Hacker News new | past | comments | ask | show | jobs | submit login
JVM Anatomy Quark #10: String.intern (2019) (shipilev.net)
119 points by hyperpape 12 days ago | hide | past | favorite | 41 comments

(Note: the article is from 2019, but it is still relevant and interesting.)

If all you're doing is deduplicating string objects in order to save memory, the article makes a good case to use `HashMap` or `ConcurrentHashMap` instead of `String.intern`.

The reason to use `String.intern` is in the fairly narrow case where you want to use `==` to compare strings, and some of these strings originated as string literals in Java source code. Java specifies that string literals for equal strings are always the same Java object, even if they occur in different class files that are compiled separately. This is accomplished by interning the strings, and `String.intern` provides user-level access to this same intern pool.

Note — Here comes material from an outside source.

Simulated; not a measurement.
{"formula": "C8H8AgF3N4O3S", "space_group": "P-1", "property": "band gap", "method": {"name": "HSE06, without phonons or spin–orbit coupling, but for the values that name the coupling", "program": "dft", "known_error": "In our tests on 80 compounds of Cu or Ag, HSE06 missed the measured gap by 0.35 eV on average, and was usually too narrow."}, "notes": ["HSE06's band edges were sought on its k-mesh, at points where the ground state's bands lie at or near their edges, and where its own levels pointed to a narrower gap. So a place that symmetry doesn't fix is usually taken from those bands, and is only rough.", "Coordinates of k are in the reciprocal axes of the conventional cell."], "values": {"band_gap_eV": 3.68, "gap_type": "indirect", "valence_top_at": "zone-boundary point k = (0, 0.5, −0.5)", "conduction_bottom_at": "zone-boundary point k = (0.5, −0.5, 0)", "least_direct_gap_eV": 3.75, "least_direct_gap_at": "near k = (0.28, 0.34, −0.54)", "band_gap_with_spin_orbit_eV": 3.66}, "structure": {"cell": {"a": 8.232, "b": 8.414, "c": 9.093, "alpha": 95.04, "beta": 94.44, "gamma": 113.76}, "sites": [["Ag", "2i", 0.1924, 0.1024, 0.0358], ["C", "2i", 0.0119, 0.8984, 0.2764], ["C", "2i", 0.0871, 0.7393, 0.6348], ["C", "2i", 0.1181, 0.8503, 0.5139], ["C", "2i", 0.2406, 0.318, 0.7574], ["C", "2i", 0.233, 0.5797, 0.1479], ["C", "2i", 0.2708, 0.997, 0.5058], ["C", "2i", 0.2913, 0.0887, 0.3814], ["C", "2i", 0.4572, 0.248, 0.377], ["O", "2i", 0.2426, 0.8193, 0.9837], ["O", "2i", 0.4719, 0.9009, 0.1982], ["O", "2i", 0.4795, 0.7123, 0.9795], ["N", "2i", 0.0113, 0.1938, 0.6036], ["N", "2i", 0.1353, 0.1791, 0.8213], ["N", "2i", 0.1623, 0.0378, 0.266], ["N", "2i", 0.1728, 0.334, 0.6256], ["H", "2i", 0.0472, 0.2954, 0.3342], ["H", "2i", 0.0969, 0.6165, 0.5971], ["H", "2i", 0.1862, 0.8055, 0.7314], ["H", "2i", 0.3695, 0.4111, 0.8112], ["H", "2i", 0.3767, 0.0418, 0.5978], ["H", "2i", 0.4299, 0.3636, 0.4029], ["H", "2i", 0.4367, 0.7445, 0.5396], ["H", "2i", 0.5013, 0.2508, 0.2668], ["S", "2i", 0.3731, 0.7768, 0.0684], ["F", "2i", 0.1199, 0.6129, 0.2311], ["F", "2i", 0.1375, 0.4476, 0.0422], ["F", "2i", 0.3344, 0.5263, 0.2369]], "relaxed_in": "r²SCAN+rVV10", "starting_structure": "a measured one from the Crystallography Open Database"}, "ground_state": {"method": "r²SCAN+rVV10", "program": "dft", "energy_above_hull_meV_per_atom": 277, "band_gap_eV": 2.5, "magnetic_order": "none"}, "notes_on_the_results": {"notes": ["The gap with spin–orbit coupling is HSE06's, less the 0.02 eV that the coupling takes from the gap in r²SCAN on this structure.", "The remaining notes are on the crystal's structure and ground state.", "Its volume ends 5% smaller than in the measured structure from which it began. The calculation leaves out thermal and zero-point expansion."]}, "run_times": {"this_property": ["HSE06 single point with band energies (56 atoms, 3×3×3 k-mesh, bands at 8 k-points): 55 s on 32 vCPUs (AMD EPYC).", "r²SCAN single point, 2 runs (56 atoms): 12 s (3×3×3 k-mesh) and 26 s (64 k-points) on 16 vCPUs (AMD EPYC).", "r²SCAN single point with band energies, 3 runs (56 atoms, 3×3×3 k-mesh): from 14 s (bands at 15 k-points) to 37 s (bands at 106 k-points) on 16 vCPUs (AMD EPYC), summing to 75 s.", "r²SCAN+SOC single point with band energies (56 atoms, 3×3×3 k-mesh, with a search for the band edges over many further k-points): 41 s on 16 vCPUs (AMD EPYC).", "Together these used 70 vCPU-minutes.", "Of these, the runs added for a study of the band edges with spin–orbit coupling (methods run: r²SCAN, r²SCAN+SOC) used 41 vCPU-minutes.", "A calculation may also rest on runs that weren't added for it."]}}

the guava library has an interner that does exactly what you'd want for a cache of strings, without blowing up the jvm's internal code cache (which iirc is what String.intern() uses). https://guava.dev/releases/22.0/api/docs/com/google/common/c...

Isn’t this concept originally from C#? (Where interning is the default behavior)

Unlikely, as Java’s string interning behavior was specified in the first edition of the JLS (1996). This predates C# as far as I know.


See section 3.10.5.

The JVM interns string literals under the hood, yes.

I've been writing Java for about 15 years. There hasn't been a single instance where I've used String.intern(). I'm starting to think that there is never an appropriate place for it. What do you get from it? Anything else other than the ability to reliably use == for String comparison instead of .equals()?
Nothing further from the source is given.